My extra for the day is a surprising insight into Trump and Brexit and Hanson and their ilk. I've been trying to find out what narratives lie behind the success of these figures and ideas. Most people have focussed on the narratives as given by the Farages of this world, but those came from somewhere and reached fertile ground. The fertile ground was obvious in some senses, and those aspects have been discussed - things like socio-economics. But some of the fertile ground has to come from narratives. The stories of the powermongers fit in with the stories people expect to see: this is critical to achieving votes.
I've seen mentions of studies floated around: that false news is more likely to be believed by some people than others, for instance. This just reinforced to me that I was missing narratives. It means that there are entire groups of public narratives that look daft and angry and destructive to me because I don't have matched narratives for them. In fact, my narratives encourage me to debunk them and criticise them and resize them. I've seen this narrative differential in the Middle Ages. Not as marked for our medieval evidence is mainly literary and the society itself wasn't, but enough to make it clear that stories count. So many men would have stayed at home and not crusaded without a certain type of saints' tale and the chanson de geste. This has been so clear to me for a while that, when asked by various people (because of my interesting past) what they can do personally to change the current situation, I always say "Use your writerly power to cahnge the narratives." Sometime they see instantly what they can do (on social media, for instance) and sometimes we talk longer. Still, I was hampered by not having seen enough narratives personally to understand the problem.

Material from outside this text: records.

# Surrogate-model predictions for materials that may not exist (not calculations)

Calculations on the Si₀.₉Sc₀.₁O₁.₉₅/4H-SiC insulator-semiconductor interface with ML-r2SCAN with hybrid band edges (remark: a learned potential made the glass; this method failed a lab check) yield a conduction-band offset ΔEc (Si₀.₉Sc₀.₁O₁.₉₅ relative to 4H-SiC) of 2.9 eV.

With ML-r2SCAN with hybrid band edges, we obtain for the P₀.₉Be₀.₁O₂.₃₅/ML WSe₂ insulator-semiconductor interface (remark: a learned potential made the glass; this method failed a lab check) a conduction-band offset ΔEc (P₀.₉Be₀.₁O₂.₃₅ relative to WSe₂) of 1.9 eV.

With ML-r2SCAN with hybrid band edges, we obtain for the Be₀.₅Al₀.₅O₁.₅N₀.₁₇/Si insulator-semiconductor interface (remark: a learned potential made the glass; this method failed a lab check) a conduction-band offset ΔEc (Be₀.₅Al₀.₅O₁.₅N₀.₁₇ relative to Si) of 1.8 eV.

Calculations on the Hf₀.₉Ho₀.₁O₁.₉₅/Ge insulator-semiconductor interface with ML-r2SCAN with hybrid band edges, after melting in r2SCAN (remark: this method failed a lab check; 4f levels left out) yield a conduction-band offset ΔEc (Hf₀.₉Ho₀.₁O₁.₉₅ relative to Ge) of 2.7 eV.

With ML-r2SCAN with hybrid band edges, we obtain for amorphous Be0.8Ga0.2O1.1 on monolayer MoS2 (remark: a learned potential made the glass; this method failed a lab check) a conduction-band offset ΔEc (Be₀.₈Ga₀.₂O₁.₁ relative to MoS₂) of 2.6 eV.

With ML-r2SCAN with hybrid band edges, we obtain for the Hf₀.₈P₀.₂O₁.₈N₀.₂/4H-SiC insulator-semiconductor interface (remark: a learned potential made the glass; this method failed a lab check) a conduction-band offset ΔEc (Hf₀.₈P₀.₂O₁.₈N₀.₂ relative to 4H-SiC) of 1.2 eV.

Calculations on amorphous Al2O3 on GaSb with ML-r2SCAN with hybrid band edges (remark: a learned potential made the glass; this method failed a lab check) yield a conduction-band offset ΔEc (Al₂O₃ relative to GaSb) of 2.3 eV.

With ML-r2SCAN with hybrid band edges, we obtain for the Sc₀.₅Ta₀.₅O₁.₂₂N₀.₅₂/GaN insulator-semiconductor interface (remark: a learned potential made the glass; this method failed a lab check) a conduction-band offset ΔEc (Sc₀.₅Ta₀.₅O₁.₂₂N₀.₅₂ relative to GaN) of 0.8 eV.

With ML-r2SCAN with hybrid band edges, we obtain for the Sn₀.₆Al₀.₄O₁.₈/InGaAs₂ insulator-semiconductor interface (remark: a learned potential made the glass; this method failed a lab check) a conduction-band offset ΔEc (Sn₀.₆Al₀.₄O₁.₈ relative to InGaAs₂) of 0.3 eV.

Calculations on the ZrMgO₃/GaN insulator-semiconductor interface with ML-r2SCAN with hybrid band edges (remark: a learned potential made the glass; this method failed a lab check) yield a conduction-band offset ΔEc (ZrMgO₃ relative to GaN) of 1.5 eV.

Calculations on the Si₀.₇Mg₀.₃O₁.₇/Ga₂AsP insulator-semiconductor interface with ML-r2SCAN with hybrid band edges (remark: a learned potential made the glass; this method failed a lab check) yield a conduction-band offset ΔEc (Si₀.₇Mg₀.₃O₁.₇ relative to Ga₂AsP) of 2.9 eV.

With ML-r2SCAN with hybrid band edges, we obtain for amorphous Sr0.6Tb0.4O1.2 on 4H-SiC (remark: a learned potential made the glass; this method failed a lab check; 4f levels left out) a conduction-band offset ΔEc (Sr₀.₆Tb₀.₄O₁.₂ relative to 4H-SiC) of -0.5 eV.

Calculations on the Ta₀.₉Be₀.₁O₂.₀₁N₀.₂₂/GaSb insulator-semiconductor interface with ML-r2SCAN with hybrid band edges (remark: a learned potential made the glass; this method failed a lab check) yield a conduction-band offset ΔEc (Ta₀.₉Be₀.₁O₂.₀₁N₀.₂₂ relative to GaSb) of 1.2 eV.

Calculations on amorphous Sm0.8Sc0.2O1.5 on 4H-SiC with ML-r2SCAN with hybrid band edges (remark: a learned potential made the glass; this method failed a lab check; 4f levels left out) yield a conduction-band offset ΔEc (Sm₀.₈Sc₀.₂O₁.₅ relative to 4H-SiC) of -0.2 eV.

With ML-r2SCAN with hybrid band edges, we obtain for amorphous Ba0.5Zn0.5O0.73N0.18 on SiGe (remark: a learned potential made the glass; this method failed a lab check) a conduction-band offset ΔEc (Ba₀.₅Zn₀.₅O₀.₇₃N₀.₁₈ relative to SiGe) of 0.6 eV.

Calculations on amorphous In0.6Nd0.4O1.5 on monolayer WS2 with ML-r2SCAN with hybrid band edges (remark: a learned potential made the glass; this method failed a lab check; 4f levels left out) yield a conduction-band offset ΔEc (In₀.₆Nd₀.₄O₁.₅ relative to WS₂) of 0.7 eV.

Calculations on the Hf₀.₈Al₀.₂O₁.₉/GaSb insulator-semiconductor interface with ML-r2SCAN with hybrid band edges (remark: a learned potential made the glass; this method failed a lab check) yield a conduction-band offset ΔEc (Hf₀.₈Al₀.₂O₁.₉ relative to GaSb) of 2.4 eV.

With ML-r2SCAN with hybrid band edges, we obtain for the Al₀.₈La₀.₂O₁.₅/GaP insulator-semiconductor interface (remark: a learned potential made the glass; this method failed a lab check) a conduction-band offset ΔEc (Al₀.₈La₀.₂O₁.₅ relative to GaP) of 1.8 eV.

With ML-r2SCAN with hybrid band edges, we obtain for the La₀.₇B₀.₃O₁.₅/SiGe insulator-semiconductor interface (remark: a learned potential made the glass; this method failed a lab check) a conduction-band offset ΔEc (La₀.₇B₀.₃O₁.₅ relative to SiGe) of 2.6 eV.

Calculations on the Ga₀.₈Si₀.₂O₁.₁₆N₀.₂₉/4H-SiC insulator-semiconductor interface with ML-r2SCAN with hybrid band edges (remark: a learned potential made the glass; this method failed a lab check) yield a conduction-band offset ΔEc (Ga₀.₈Si₀.₂O₁.₁₆N₀.₂₉ relative to 4H-SiC) of -0.6 eV.

Calculations on the Hf₀.₉Al₀.₁O₁.₉₅/InP insulator-semiconductor interface with ML-r2SCAN with hybrid band edges (remark: a learned potential made the glass; this method failed a lab check) yield a conduction-band offset ΔEc (Hf₀.₉Al₀.₁O₁.₉₅ relative to InP) of 2.7 eV.

With ML-r2SCAN with hybrid band edges, we obtain for the Ti₀.₉Sm₀.₁O₁.₉₅/GaN insulator-semiconductor interface (remark: a learned potential made the glass; this method failed a lab check; 4f levels left out) a conduction-band offset ΔEc (Ti₀.₉Sm₀.₁O₁.₉₅ relative to GaN) of 0.7 eV.

Calculations on amorphous Nd0.6Ta0.4O1.9 on 4H-SiC with ML-r2SCAN with hybrid band edges (remark: a learned potential made the glass; this method failed a lab check; 4f levels left out) yield a conduction-band offset ΔEc (Nd₀.₆Ta₀.₄O₁.₉ relative to 4H-SiC) of 0.3 eV.

With ML-r2SCAN with hybrid band edges, we obtain for amorphous Si0.7Ta0.3O2.15 on 4H-SiC (remark: a learned potential made the glass; this method failed a lab check) a conduction-band offset ΔEc (Si₀.₇Ta₀.₃O₂.₁₅ relative to 4H-SiC) of 1.5 eV.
# Surrogate-model predictions for known or invented materials

ML-HSE06 hybrid DFT gives tetragonal GaInMgS4 (P4122) a refractive index n of 2.42.
ML-r2SCAN+rVV10 and r2SCAN predicts that orthorhombic BeK2SiS4 (Fddd) has a summed IR intensity ΣI_IR of 2696 km/mol.
ML-DD-r2SCANH with spin-orbit coupling gives orthorhombic SrSi2 (Pnma) a smallest vertical gap relative to the band gap E_g, both from DD-r2SCANH of 0.149 eV.
ML-r2SCAN meta-GGA gives tetragonal PdNiNb2 (P4/mmm) a stiffness coefficient c66 of 80.5 GPa.
ML-r2SCAN+rVV10 gives CsKZnBr4 (P21/m) a splitting of the top two valence bands of 0.007 eV.
ML-r2SCAN meta-GGA predicts that orthorhombic SnFeSc (Amm2) has a magnitude of the spin polarization at the Fermi level of 1.0 %.
ML-r2SCAN meta-GGA gives VCu6Zn6 (Immm) a plasma frequency along the direction where it is lowest of 2.92 eV.
ML-r2SCAN meta-GGA predicts that orthorhombic SrO2 (Pnma) has a dimensionless Fröhlich coupling strength for electrons of 4.0.
ML-r2SCAN meta-GGA predicts that orthorhombic MgCu2F6 (Pnnm) has a stiffness coefficient c12 of 40 GPa.
ML-r2SCAN meta-GGA predicts that hexagonal Pd2CaSi (P63/mmc) has a v_m of 2.73 km s⁻¹.
ML-r2SCAN shifted to the HSE06 gap gives triclinic IrBiBa2O6 (P-1) an ideal solar cell efficiency for a 0.5 μm thick absorber with direct absorption only of 28.7 %.
ML-r2SCAN+rVV10 with HSE06 band edges predicts that a TaSb2 (20-1) contact to RuSb2 (101) (remark: this method failed a lab check) has a p-SBH of 0.26 eV.
ML-GW (G0W0@r2SCAN) gives tetragonal ordered Cd0.5Zn0.5S (I-42d) a predicted lowest direct bandgap including spin-orbit interaction of 2.86 eV.
ML-r2SCAN+rVV10 predicts that the Ta-terminated ε-Fe2N-type Ta2N (10−11)–Ir (111) interface has a vertical distance across the interface of 1.74 Å.
ML-r2SCAN+rVV10 predicts that rhombohedral BiY3Gd3SmO2 (R-3) (remark: 4f moments left out) has a magnetization M of 0.002 μB per atom.
ML-r2SCAN meta-GGA predicts that tetragonal Sn2Ag2Ca (I4/mmm) has a bulk modulus B of 58 GPa.
ML-HSE06 hybrid DFT predicts that C_Sb in cubic NiScSb (F-43m) (remark: further charges may be stable) has a transition level ε(-/0) measured down from the CBM of 0.35 eV.
ML-r2SCAN meta-GGA predicts that LiAgCdSnSe4 (I-4) has a m*_DOS,h of 1.59 m_0.
ML-r2SCAN+rVV10 gives monoclinic NpSc2Li3Te6 (C2/m) a ΔE to next VB (same spin) of 0.029 eV.
ML-r2SCAN meta-GGA predicts that hexagonal Ti2CAs (P63/mmc) has a ρλ along the worst axis of 12.7 ×10⁻¹⁶ Ω m².
ML-r2SCAN+rVV10 with HSE06 band edges predicts that P63/mmc Dy(10-10) on P63/mmc Mg3BN3(10-12) (remark: this method failed a lab check; 4f levels left out) has a p-SBH of 2.27 eV.
ML-r2SCAN meta-GGA predicts that rhombohedral In3Te4Se (R-3m) has a phonon free energy at 1000 K of -549 meV atom⁻¹.
ML-r2SCAN meta-GGA predicts that Gd2Al2Ge (Pmm2) has an interband ε_2 at 1.5 eV of 20.2.
ML-r2SCAN+rVV10 shifted to the HSE06 gap predicts that NaCaCdCl5 (Cmcm) has an ideal solar cell efficiency for a 0.5 μm thick absorber with direct absorption only of 0.0 %.
ML-r2SCAN shifted to the HSE06 gap gives rhombohedral Rh3LiCs2F12 (R-3m) an energy at which direct absorption first reaches 10 per micrometre of 3.79 eV.
ML-r2SCAN meta-GGA gives tetragonal AlIr2Sr2Si (P4mm) a maximum plasma frequency of 3.35 eV.
ML-r2SCAN meta-GGA gives orthorhombic IrZnLa (Pnma) a λ × ρ_0 of 21.1 ×10⁻¹⁶ Ω m².
ML-r2SCAN meta-GGA predicts that Ba2Ca(AuO3)2 (R-3m) (at 300 K) has a percent 4-phonon contribution to τ⁻¹ of heat-carrying phonons of 17.9.
ML-r2SCAN+rVV10 predicts that a film of RuAl (110) on Zr2Si (101) has a work function of RuAl minus that of Zr2Si of 1.43 eV.
ML-r2SCAN+rVV10 with HSE06 band edges gives an InN (11-20)/InGaN2 (100) [wurtzite (11-20)] junction a CBO (InN relative to InGaN2) of -0.97 eV.
ML-r2SCAN with HSE06 band edges predicts that O_P in triclinic RuP3 (P-1) (remark: further charges may be stable) has a transition level ε(-/0) measured down from the CBM of 0.49 eV.
ML-r2SCAN meta-GGA gives tetragonal RhMg2CaBa (P4/mmm) a longitudinal sound velocity of 4.08 km s⁻¹.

I'd love to say that I'm hampered no longer, but I know where to look, at least. I've been browsing in the book sales and I'm reading some Tamil pulp. And that's where a slab of the missing narratives lie. They were never going to have been actually missing. They had to be major. They include things like daytime soaps and tabloids.
I don't know why I didn't think of pulp. Maybe it's because, in Australia, there's a nice intellectual move to bring back pulp. Except it's not really pulp, it's a revisited thoughtful homage to it. It's pulp resized...
Tamil pulp is real pulp. There is a mixture of melodrama and everyday that entirely ties the voters to those who shout the messages.
I suspect that there are many, many sources of these narratives, and that the access we have to the cultures of our ancestors through the marvels of modern media reinforces some of them.
Someone must be studying this and, when I'm ready, I'll hunt out the studies and find out how it all fits together. My thought of the day is how relieved I am that it *does* fit together. Of course, it doesn't make this world of ours a gentler and kinder place, but at least I can understand why the unkindness is so sharp right now and why a whole heap of people in a large number of countries seem convinced that they need to hurt themselves and their friends by taking quite specific political action.
We still need more robust narratives to change the world. But it helps me deal when I can see where the complexities come from. It's not the false news: it's the people who see it as authentic news because of the way its expressed fits the news narratives they've been taught to accept through the political narratives they've been taught to expect... through their reading.
I have two volumes of translated Tamil pulp. It's going to be good for me. And I admit, it was a choice between these and the Australian equivalent, which (if the book sales are telling me what I think they are) were James Patterson, much erotica, and Westerns.
I needed to read these two volumes anyhow: the insights are a bonus. Another bonus from them is that I think I'll expand this idea and talk about it for my patrons. Show them how a Tamil pulp story led me to this point.
In the meantime, though, I have to work on fiction, for there's a lot of fiction to work on. This isn't the strange novel - this is an old new novel ie it's for Satalyte, which means, unless it's so horrendous that my editor screams and tears his hair, you'll see it in print sooner or later. Later if I spend my time here rather than there!